(Task prompt) Where the records hold the string "from", show the whole line it sits on.

--- --- ---

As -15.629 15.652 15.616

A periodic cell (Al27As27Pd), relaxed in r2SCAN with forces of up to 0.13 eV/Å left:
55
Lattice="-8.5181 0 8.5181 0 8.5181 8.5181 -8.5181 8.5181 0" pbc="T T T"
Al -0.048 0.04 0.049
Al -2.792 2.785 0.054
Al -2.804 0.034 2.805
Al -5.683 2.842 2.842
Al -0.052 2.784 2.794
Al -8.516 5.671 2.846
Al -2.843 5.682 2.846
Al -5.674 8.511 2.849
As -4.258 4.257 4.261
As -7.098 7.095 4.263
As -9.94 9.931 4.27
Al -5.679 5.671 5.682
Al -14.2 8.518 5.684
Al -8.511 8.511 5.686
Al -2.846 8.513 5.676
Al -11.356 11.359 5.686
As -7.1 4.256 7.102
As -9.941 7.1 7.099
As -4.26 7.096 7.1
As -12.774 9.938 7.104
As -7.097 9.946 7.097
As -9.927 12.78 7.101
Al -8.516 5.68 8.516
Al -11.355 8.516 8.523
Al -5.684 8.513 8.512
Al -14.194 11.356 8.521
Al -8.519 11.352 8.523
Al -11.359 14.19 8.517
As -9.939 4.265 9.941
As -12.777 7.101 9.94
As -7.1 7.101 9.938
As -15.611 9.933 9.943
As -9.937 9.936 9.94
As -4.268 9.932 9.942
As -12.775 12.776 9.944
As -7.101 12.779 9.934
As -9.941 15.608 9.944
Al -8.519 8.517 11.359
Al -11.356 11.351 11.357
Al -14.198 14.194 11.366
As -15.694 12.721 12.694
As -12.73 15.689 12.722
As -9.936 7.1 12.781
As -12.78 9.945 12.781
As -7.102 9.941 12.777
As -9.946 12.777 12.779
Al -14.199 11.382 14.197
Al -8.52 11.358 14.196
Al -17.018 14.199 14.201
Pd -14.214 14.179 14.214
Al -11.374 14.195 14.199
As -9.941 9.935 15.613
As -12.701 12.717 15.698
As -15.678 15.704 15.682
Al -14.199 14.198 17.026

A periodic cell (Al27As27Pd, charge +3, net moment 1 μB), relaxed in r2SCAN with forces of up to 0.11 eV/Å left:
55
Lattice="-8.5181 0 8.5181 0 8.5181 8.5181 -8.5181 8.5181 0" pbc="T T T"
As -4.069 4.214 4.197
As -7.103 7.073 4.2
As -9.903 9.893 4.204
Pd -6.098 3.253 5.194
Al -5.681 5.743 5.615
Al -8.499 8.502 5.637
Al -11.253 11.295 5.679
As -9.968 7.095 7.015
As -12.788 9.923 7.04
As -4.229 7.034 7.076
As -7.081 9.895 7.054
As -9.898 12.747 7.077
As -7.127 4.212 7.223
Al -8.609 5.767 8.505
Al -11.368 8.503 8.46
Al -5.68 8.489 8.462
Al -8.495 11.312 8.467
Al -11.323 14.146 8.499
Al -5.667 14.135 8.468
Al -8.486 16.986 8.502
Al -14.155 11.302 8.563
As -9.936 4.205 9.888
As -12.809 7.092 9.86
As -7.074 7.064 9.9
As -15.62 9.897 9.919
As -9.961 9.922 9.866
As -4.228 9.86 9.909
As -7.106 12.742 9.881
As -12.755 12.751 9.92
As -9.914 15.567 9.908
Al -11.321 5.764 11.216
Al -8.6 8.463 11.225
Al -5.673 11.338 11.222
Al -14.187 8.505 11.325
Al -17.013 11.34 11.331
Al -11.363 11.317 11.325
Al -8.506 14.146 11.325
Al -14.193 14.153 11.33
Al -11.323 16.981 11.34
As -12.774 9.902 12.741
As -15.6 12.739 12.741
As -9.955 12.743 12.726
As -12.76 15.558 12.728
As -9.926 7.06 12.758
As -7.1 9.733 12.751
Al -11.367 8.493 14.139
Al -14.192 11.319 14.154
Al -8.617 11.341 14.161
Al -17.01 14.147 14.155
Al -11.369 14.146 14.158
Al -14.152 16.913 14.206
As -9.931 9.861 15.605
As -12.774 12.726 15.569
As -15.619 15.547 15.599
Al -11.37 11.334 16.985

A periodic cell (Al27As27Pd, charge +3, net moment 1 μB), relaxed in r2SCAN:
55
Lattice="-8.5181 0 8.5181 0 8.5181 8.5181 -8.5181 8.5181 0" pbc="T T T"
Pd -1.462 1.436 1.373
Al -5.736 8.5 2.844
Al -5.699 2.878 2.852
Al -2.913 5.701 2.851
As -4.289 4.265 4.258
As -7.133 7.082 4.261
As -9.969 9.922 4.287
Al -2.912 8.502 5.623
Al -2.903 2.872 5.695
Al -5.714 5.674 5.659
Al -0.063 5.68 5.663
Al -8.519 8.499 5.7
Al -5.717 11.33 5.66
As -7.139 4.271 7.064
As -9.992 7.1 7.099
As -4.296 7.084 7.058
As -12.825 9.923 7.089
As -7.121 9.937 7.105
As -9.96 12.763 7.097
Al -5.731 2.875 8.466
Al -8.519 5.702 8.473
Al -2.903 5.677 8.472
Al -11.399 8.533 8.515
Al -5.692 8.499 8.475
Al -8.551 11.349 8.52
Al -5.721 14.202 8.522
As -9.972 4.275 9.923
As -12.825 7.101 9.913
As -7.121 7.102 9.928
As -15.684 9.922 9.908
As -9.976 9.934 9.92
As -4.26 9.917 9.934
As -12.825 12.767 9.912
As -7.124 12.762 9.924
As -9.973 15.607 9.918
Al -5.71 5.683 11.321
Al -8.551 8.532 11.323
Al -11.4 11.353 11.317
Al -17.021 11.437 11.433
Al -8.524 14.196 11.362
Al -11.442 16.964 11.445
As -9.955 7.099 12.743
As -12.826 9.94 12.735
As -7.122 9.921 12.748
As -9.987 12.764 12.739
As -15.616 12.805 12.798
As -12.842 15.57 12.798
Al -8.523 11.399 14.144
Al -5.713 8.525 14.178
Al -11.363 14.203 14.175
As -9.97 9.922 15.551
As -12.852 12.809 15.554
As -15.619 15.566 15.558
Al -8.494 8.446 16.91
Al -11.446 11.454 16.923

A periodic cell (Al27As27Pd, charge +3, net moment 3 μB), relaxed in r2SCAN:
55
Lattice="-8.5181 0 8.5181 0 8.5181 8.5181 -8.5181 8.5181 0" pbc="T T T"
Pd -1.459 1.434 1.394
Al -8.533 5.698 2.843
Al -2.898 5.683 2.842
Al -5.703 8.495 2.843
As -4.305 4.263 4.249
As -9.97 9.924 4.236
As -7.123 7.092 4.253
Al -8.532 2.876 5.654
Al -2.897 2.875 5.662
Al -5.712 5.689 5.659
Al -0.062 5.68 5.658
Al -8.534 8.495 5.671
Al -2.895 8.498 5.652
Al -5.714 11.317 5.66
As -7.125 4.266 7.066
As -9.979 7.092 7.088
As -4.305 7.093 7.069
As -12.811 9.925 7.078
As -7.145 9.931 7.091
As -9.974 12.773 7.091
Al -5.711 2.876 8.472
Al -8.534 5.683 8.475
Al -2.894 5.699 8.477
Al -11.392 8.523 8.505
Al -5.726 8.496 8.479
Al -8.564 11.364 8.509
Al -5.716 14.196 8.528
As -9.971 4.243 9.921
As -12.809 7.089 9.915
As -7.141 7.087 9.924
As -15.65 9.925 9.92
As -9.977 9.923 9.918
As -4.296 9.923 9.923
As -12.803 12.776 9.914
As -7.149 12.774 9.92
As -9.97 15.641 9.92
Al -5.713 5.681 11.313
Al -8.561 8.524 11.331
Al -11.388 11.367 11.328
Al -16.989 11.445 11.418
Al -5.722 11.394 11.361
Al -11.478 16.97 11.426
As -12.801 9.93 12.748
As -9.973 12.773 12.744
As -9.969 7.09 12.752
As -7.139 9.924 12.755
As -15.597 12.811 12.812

--- --- ---

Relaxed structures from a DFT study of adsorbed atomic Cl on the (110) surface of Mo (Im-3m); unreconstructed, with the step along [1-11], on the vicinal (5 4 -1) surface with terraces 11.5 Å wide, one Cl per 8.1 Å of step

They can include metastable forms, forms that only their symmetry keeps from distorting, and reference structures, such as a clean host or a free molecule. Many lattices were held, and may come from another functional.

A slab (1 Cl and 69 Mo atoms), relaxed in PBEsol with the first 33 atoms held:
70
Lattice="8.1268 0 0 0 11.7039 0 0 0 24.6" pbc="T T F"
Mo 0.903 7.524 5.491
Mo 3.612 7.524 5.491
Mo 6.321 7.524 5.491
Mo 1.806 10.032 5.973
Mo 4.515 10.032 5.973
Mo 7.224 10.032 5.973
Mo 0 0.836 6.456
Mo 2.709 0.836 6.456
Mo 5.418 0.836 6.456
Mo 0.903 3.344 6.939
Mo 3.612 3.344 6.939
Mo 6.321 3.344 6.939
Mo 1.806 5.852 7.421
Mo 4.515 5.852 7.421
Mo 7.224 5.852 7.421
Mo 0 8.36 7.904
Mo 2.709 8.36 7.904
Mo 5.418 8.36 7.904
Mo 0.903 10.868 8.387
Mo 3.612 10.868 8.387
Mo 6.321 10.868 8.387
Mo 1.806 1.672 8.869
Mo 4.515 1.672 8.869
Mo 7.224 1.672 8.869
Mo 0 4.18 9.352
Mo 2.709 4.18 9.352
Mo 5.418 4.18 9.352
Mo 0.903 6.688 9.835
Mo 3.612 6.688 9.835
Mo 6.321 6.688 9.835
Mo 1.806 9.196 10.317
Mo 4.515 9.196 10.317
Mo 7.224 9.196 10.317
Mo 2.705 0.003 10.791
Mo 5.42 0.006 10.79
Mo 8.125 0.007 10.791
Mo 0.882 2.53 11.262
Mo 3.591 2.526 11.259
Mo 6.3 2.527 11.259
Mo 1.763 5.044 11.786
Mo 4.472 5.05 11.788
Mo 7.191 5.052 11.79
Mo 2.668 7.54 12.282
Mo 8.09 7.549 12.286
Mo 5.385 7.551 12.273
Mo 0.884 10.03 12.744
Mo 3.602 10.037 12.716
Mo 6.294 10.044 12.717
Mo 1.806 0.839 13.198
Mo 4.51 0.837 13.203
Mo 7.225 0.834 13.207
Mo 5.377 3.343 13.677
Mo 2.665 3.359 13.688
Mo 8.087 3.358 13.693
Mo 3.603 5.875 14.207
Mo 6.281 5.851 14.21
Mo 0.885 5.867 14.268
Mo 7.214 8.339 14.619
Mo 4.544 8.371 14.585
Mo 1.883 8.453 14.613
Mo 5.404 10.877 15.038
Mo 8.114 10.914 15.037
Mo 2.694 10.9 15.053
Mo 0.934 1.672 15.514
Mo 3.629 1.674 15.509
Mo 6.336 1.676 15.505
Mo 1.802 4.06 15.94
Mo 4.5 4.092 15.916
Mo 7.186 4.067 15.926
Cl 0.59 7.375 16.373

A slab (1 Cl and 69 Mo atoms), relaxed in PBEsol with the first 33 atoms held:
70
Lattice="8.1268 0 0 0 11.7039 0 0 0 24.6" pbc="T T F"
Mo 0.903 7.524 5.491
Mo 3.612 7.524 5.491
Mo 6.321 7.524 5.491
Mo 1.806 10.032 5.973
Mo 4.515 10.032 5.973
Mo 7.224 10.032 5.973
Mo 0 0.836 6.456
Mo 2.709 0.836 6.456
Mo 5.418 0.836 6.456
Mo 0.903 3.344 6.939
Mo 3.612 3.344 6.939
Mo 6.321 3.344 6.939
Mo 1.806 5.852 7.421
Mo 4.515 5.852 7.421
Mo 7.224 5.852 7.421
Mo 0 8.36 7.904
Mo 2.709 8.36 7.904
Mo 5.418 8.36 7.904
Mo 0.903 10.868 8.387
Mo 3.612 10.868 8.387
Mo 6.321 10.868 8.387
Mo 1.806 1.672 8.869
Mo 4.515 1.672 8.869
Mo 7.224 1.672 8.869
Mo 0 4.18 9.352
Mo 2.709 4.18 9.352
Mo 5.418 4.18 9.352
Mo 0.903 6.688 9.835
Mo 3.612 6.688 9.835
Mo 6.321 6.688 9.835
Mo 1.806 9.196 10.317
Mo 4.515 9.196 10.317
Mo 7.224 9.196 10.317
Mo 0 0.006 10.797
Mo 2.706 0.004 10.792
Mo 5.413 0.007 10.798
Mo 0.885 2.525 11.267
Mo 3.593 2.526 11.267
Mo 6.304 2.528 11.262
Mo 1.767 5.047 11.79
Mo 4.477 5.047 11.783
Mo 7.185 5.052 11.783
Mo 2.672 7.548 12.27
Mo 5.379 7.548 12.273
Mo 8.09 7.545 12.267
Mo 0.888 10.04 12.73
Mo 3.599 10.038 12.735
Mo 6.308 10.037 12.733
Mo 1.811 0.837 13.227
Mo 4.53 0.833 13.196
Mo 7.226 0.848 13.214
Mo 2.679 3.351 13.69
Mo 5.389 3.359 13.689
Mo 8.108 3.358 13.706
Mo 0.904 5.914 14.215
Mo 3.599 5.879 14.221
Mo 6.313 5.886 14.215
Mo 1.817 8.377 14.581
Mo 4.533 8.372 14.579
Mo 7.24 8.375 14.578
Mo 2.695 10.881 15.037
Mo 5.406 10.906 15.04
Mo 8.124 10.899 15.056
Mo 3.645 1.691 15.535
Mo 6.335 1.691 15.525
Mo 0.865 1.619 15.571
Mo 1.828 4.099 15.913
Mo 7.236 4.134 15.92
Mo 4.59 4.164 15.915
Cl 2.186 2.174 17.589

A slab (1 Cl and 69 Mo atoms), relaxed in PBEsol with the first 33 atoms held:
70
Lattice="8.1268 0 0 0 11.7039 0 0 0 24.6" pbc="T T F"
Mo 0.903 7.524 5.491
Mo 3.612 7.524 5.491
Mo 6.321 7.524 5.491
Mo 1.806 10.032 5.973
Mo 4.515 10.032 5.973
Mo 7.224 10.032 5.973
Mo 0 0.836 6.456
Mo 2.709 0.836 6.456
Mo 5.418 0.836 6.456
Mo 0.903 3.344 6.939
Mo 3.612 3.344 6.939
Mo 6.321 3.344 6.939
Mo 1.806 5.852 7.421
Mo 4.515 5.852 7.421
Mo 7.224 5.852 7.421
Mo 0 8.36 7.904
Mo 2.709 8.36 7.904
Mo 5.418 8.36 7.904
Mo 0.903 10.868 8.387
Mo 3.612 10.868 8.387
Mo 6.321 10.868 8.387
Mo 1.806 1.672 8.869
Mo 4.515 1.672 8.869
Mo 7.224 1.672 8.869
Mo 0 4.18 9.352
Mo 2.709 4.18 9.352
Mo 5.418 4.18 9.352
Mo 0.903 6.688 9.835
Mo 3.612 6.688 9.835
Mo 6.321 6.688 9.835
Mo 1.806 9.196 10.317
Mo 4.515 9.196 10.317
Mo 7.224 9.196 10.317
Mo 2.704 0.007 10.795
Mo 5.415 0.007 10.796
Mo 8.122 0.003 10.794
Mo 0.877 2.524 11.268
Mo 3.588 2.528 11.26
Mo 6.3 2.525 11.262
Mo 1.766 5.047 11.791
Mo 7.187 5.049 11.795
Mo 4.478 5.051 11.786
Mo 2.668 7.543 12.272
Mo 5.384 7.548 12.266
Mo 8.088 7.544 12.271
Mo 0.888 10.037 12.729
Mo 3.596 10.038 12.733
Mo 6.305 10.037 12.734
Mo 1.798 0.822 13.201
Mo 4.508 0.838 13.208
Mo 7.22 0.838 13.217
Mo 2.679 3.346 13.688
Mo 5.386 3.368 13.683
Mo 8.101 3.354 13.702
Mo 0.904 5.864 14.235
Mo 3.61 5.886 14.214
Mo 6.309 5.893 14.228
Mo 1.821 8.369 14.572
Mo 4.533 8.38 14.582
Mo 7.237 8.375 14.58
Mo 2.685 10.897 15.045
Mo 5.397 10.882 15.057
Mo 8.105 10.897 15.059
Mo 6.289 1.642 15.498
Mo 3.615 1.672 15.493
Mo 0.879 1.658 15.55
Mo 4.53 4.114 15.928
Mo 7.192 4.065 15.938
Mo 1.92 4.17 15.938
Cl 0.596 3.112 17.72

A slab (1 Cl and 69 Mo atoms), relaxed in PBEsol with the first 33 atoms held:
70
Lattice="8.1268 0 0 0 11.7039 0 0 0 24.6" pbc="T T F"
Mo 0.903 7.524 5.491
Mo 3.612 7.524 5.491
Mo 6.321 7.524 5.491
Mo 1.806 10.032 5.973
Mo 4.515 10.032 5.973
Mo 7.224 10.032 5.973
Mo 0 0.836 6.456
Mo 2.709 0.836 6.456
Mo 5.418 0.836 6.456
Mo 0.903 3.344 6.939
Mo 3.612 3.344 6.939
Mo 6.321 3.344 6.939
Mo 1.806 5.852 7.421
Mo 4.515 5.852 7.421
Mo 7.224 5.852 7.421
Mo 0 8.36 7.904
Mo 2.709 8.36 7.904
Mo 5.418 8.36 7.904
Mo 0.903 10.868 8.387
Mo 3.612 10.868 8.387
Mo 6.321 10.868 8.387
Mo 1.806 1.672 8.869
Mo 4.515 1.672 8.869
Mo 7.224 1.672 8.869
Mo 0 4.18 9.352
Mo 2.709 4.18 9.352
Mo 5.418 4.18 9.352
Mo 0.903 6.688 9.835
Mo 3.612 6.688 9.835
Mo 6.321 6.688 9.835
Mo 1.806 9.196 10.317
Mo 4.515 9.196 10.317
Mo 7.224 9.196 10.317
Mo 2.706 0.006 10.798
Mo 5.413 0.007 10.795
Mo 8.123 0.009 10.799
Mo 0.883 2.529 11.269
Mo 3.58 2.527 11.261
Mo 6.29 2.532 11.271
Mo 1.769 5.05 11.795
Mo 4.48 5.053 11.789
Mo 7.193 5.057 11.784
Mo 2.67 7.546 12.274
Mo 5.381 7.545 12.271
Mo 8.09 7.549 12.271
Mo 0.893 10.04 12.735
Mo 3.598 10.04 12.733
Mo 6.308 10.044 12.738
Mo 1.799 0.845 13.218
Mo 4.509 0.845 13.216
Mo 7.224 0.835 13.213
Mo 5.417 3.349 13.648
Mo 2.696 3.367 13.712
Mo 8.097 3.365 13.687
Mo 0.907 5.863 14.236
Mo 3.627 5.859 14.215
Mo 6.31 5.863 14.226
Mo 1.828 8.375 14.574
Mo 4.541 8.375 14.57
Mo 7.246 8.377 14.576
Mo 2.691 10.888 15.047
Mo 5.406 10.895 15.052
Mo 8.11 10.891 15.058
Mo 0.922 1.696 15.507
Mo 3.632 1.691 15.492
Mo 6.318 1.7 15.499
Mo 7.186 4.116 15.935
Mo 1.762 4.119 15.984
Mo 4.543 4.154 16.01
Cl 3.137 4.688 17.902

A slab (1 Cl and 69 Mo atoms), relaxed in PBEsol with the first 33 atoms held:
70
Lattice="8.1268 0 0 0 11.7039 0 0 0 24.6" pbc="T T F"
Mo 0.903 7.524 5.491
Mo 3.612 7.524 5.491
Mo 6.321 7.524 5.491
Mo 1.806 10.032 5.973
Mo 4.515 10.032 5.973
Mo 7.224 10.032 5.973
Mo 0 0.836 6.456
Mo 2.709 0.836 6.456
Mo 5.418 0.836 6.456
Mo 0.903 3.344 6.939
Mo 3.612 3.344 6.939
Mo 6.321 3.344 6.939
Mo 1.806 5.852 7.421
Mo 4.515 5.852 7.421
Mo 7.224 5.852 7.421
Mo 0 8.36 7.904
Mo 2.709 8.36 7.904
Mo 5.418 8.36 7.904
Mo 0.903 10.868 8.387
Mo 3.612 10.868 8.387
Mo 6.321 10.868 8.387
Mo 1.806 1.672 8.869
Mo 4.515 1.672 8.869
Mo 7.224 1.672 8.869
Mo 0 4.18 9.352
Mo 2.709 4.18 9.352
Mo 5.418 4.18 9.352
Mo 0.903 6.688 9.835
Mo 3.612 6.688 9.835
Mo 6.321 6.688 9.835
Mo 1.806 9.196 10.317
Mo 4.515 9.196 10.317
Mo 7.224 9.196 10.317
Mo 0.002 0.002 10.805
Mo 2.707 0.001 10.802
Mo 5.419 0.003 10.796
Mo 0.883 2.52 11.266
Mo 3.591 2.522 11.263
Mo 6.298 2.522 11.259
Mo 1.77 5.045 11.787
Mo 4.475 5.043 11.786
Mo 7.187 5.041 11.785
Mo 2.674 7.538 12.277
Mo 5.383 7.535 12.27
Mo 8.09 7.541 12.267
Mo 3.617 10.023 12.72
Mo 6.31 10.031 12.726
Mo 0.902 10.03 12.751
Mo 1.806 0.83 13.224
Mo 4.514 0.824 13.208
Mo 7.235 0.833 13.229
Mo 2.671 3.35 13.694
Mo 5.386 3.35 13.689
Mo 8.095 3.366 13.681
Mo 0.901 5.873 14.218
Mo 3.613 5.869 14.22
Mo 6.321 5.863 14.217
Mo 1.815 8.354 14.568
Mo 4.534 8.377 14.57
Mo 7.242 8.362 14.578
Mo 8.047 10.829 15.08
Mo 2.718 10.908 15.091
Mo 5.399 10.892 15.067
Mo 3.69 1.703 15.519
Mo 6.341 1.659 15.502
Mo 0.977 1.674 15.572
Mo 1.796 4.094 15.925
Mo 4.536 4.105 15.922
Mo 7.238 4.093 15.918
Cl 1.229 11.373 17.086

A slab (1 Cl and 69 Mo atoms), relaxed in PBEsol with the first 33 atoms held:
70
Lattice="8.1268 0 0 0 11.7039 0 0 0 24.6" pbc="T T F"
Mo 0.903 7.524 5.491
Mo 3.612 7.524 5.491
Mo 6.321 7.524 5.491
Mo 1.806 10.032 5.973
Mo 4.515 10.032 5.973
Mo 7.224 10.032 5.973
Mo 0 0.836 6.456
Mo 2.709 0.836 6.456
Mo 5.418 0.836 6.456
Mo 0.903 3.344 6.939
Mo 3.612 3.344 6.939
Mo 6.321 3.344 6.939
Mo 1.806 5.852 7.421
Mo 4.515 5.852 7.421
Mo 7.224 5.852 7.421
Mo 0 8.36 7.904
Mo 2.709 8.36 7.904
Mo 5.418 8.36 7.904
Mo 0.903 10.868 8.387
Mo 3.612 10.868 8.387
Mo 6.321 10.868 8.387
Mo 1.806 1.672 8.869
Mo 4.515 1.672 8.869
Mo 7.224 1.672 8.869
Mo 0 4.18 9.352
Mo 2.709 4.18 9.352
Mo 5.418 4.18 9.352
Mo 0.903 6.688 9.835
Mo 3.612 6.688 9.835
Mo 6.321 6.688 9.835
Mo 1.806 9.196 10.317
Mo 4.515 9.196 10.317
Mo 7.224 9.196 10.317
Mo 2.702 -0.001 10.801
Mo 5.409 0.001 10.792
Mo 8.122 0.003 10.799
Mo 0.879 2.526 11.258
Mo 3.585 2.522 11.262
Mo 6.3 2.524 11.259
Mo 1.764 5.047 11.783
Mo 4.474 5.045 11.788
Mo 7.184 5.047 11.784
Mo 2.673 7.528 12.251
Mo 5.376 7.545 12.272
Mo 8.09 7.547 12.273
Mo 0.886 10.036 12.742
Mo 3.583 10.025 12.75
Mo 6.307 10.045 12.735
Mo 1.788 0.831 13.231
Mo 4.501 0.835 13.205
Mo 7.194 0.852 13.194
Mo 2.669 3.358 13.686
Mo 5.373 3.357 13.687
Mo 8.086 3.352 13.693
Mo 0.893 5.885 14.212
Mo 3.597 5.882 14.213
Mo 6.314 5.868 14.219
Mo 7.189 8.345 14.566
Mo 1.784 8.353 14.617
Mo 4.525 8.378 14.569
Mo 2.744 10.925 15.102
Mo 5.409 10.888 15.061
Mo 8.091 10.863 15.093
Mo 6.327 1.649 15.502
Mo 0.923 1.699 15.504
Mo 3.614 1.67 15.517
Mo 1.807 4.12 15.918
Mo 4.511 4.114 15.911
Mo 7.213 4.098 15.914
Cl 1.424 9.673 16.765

--- --- ---

(Solution to this exercise)
Relaxed structures from a DFT study of adsorbed atomic Cl on the (110) surface of Mo (Im-3m); unreconstructed, with the step along [1-11], on the vicinal (5 4 -1) surface with terraces 11.5 Å wide, one Cl per 8.1 Å of step
They can include metastable forms, forms that only their symmetry keeps from distorting, and reference structures, such as a clean host or a free molecule. Many lattices were held, and may come from another functional.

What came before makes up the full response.